Only one in seven high-speed TGV trains and one in five regional trains were expected to be running, state rail operator SNCF warned, after similar stoppages on the first day of the walkout that French media dubbed "Black Tuesday".

The strike is being led by SNCF staff but workers at Air France as well as garbage collectors and some energy workers also staged separate walkouts in a growing atmosphere of social strife 11 months after 40-year-old Macron came to power.

Macron's government says the heavily-indebted SNCF needs deep reforms as EU countries prepare to open passenger rail to competition by 2020, arguing it is 30 percent more expensive to run a train in France than elsewhere.

Unions fear the changes are a first step towards privatising the national rail operator -- a claim the government denies -- and object to plans to strip
new hires of a special rail workers' status guaranteeing jobs for life and early retirement.

More than three-quarters of train drivers joined the first day of the walkout.

With stoppages planned for two days out of five until June 28, weeks of disruption lie ahead for France's 4.5 million daily train passengers.

Prime Minister Edouard Philippe admitted Tuesday that people using the SNCF rail network have "difficult days ahead of them".

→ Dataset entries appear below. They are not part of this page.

Computed values

tetragonal Hf3 Pd2 Ti1 in P4mm, No. 99, under biaxial strain of -1.6% in the (001) plane by TM -> volume 18.1 Å3/atom
rhombohedral Cd1 O6 Si1 Zn3 in R3m, No. 160 by SevenNet-0+D3(BJ) (machine-learned potential) -> volume 11.5 Å3/atom
cubic Hf1 Rh2 Zn1 in Fm3̄m, No. 225 by DFT (LDA) -> volume 14.5 Å3/atom
cubic Ba3 Ca1 in Fm3̄m, No. 225 by rMS-RPBEl -> volume 61.7 Å3/atom
monoclinic As3 B5 In2 N4 in Cm, No. 8 by DFT-r2SCAN -> volume 13.2 Å3/atom
tetragonal Ag2 Au1 Ba1 Zn1 in I4mm, No. 107 by r²SCAN+rVV10 -> volume 23.1 Å3/atom
cubic Hf1 Mn4 Ti1 in F4̄3m, No. 216 by mBEEF (remark: doubtful) -> volume 13.2 Å3/atom
Fe5Co3 in R32 by PET-OMat-S (machine-learned potential) -> volume 11.6 Å3/atom
tetragonal Ce4 Ge3 Mn4 Si1 in I4mm, No. 107 by HSEsol -> volume 18.3 Å3/atom
tetragonal Ag1 Ir2 Mg3 in P4/mmm, No. 123 by r²SCAN-L -> volume 15.9 Å3/atom
AlB3P2Sb2 in Cmm2, at 3 GPa by DFT (LDA) -> volume 16.0 Å3/atom
tetragonal Au1 In1 Sc2 in P4/mmm, No. 123 by PET-MAD-S 1.6 (machine-learned potential) -> volume 20.9 Å3/atom
tetragonal Cd1 Cu2 Ge1 Te4 in I4̄2m, No. 121, at 1 gigapascals by r²SCAN+rVV10 -> volume 27.7 Å3/atom
hexagonal Ni1 O3 Sr1 in P6₃mc, No. 186 by TPSS -> volume 12.2 Å3/atom
scheelite-type BaWO₄ by PET-OMAD-S (machine-learned potential) -> volume 16.5 Å3/atom
trigonal Ac1 Hg1 I1 O6 in P312, No. 149, under biaxial strain of -1.5% in the (0001) plane by DFT-PBEsol -> volume 15.4 Å3/atom
trigonal Cd1 Cl6 K1 Sb1 in P312, No. 149 by PBEsol+D3(BJ) -> volume 28.2 Å3/atom
hexagonal I1 Na1 O3 in P6₃, No. 173 by PET-OMat-S (machine-learned potential) -> volume 17.7 Å3/atom; vs measured: I1 Na1 O3 (Pna21): volume = 14.94 Å³/atom (diffraction)
ScIn2N3 in Imm2 by PET-OMAD-S (machine-learned potential) -> volume 15.1 Å3/atom
orthorhombic Ag1 Cu1 In2 in Amm2, No. 38 by r²SCAN+SOC -> volume 19.2 Å3/atom
YHOSe in P21/m by DFT-r2SCAN -> volume 16.8 Å3/atom
cubic Nb1 V4 Zr1 in F4̄3m, No. 216, -1% axial strain in the [111] direction by PET-OMAD-S (machine-learned potential) -> volume 15.3 Å3/atom
tetragonal As5 Ga1 In4 in I4̄, No. 82 by PET-OMat-S (machine-learned potential) -> volume 28.4 Å3/atom
tetragonal Cd3 Se4 Sn1 in I4̄2m, No. 121 by DFT (LDA) -> volume 29.6 Å3/atom
rhombohedral C5 Ge2 Si3 in R3m, No. 160 by GFN1-xTB (tight binding) (remark: doubtful: it relaxed to a cell whose proportions differ from the given one's by over 8%) -> volume 12.1 Å3/atom
orthorhombic Mg2 Si1 Zn1 in Amm2, No. 38 by PET-OMat-S (machine-learned potential) -> volume 19.1 Å3/atom
tetragonal Ge1 Nb1 Sc1 in P4/nmm, No. 129 by r²SCAN+rVV10 -> volume 18.8 Å3/atom
rhombohedral In5 N1 P4 in R3m, No. 160 by GFN1-xTB (tight binding) -> volume 24.8 Å3/atom
trigonal Mo2 S7 Se1 W2 in P3m1, No. 156, under biaxial strain of -0.75% in the (0001) plane by rVV10 -> volume 18.7 Å3/atom
monoclinic O4 Sb2 Sr1 in C2/m, No. 12 by rVV10 -> volume 18.4 Å3/atom
rhombohedral Ge1 Mg3 N3 in R3̄, No. 148 by DFT-r2SCAN -> volume 13.3 Å3/atom
orthorhombic Ba1 S3 Sr2 in Immm, No. 71 by HSEsol -> volume 28.4 Å3/atom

At Lille station in northeastern France, 56-year-old passenger Marc Cornille was worried the disruption could cost him his temporary job contract.

"I understand their demands, just not the way they're going about it," he said of the rail workers.

Francoise Sirugue, an insurance worker who commutes from Dijon to Paris, said three months of nightmare travel was "a bit too much".

"I stayed at home yesterday," she said. "But I can't do that every day."

The lack of trains prompted a second day of gridlock in the Paris region Wednesday as commuters took to the roads instead, with traffic website Sytadin reporting 350 kilometres (220 miles) of tailbacks -- double the usual amount.

Four unions were set to meet with transport ministry officials Wednesday afternoon to discuss their bones of contention with the government, which
include plans to turn the SNCF into a publicly owned company.

Unions fear this could eventually lead to the mammoth rail operator being privatised, something repeatedly denied by the government.

Biggest challenge

The rail strikes are being seen as the biggest challenge yet to Macron's sweeping plans to shake up France and make it more competitive, earning comparisons with Margaret Thatcher's showdown with British coal unions in 1984.

"We have been asking for the same thing for several weeks -- that the government completely reconsider its plan. They need to start again from scratch," Philippe Martinez, head of the CGT trade union, told France Inter radio.

The strike was accompanied by demonstrations supporting the rail workers by some 2,700 people in Paris, according to police, with a group of around 100 becoming violent and five people arrested.

Protests also took place in other cities around France representing the biggest wave of industrial unrest since Macron came to power last May.

The railways are a bastion of trade unionism in France and have forced governments into U-turns in the past during major stoppages.

"For Macron, the test is really starting today," labour market economist Andrea Garnero from the Paris-based Organisation for Economic Cooperation and Development (OECD) told AFP.

"Unions are still able to gather support when they go on strike in France, although maybe less so than in the past," he added.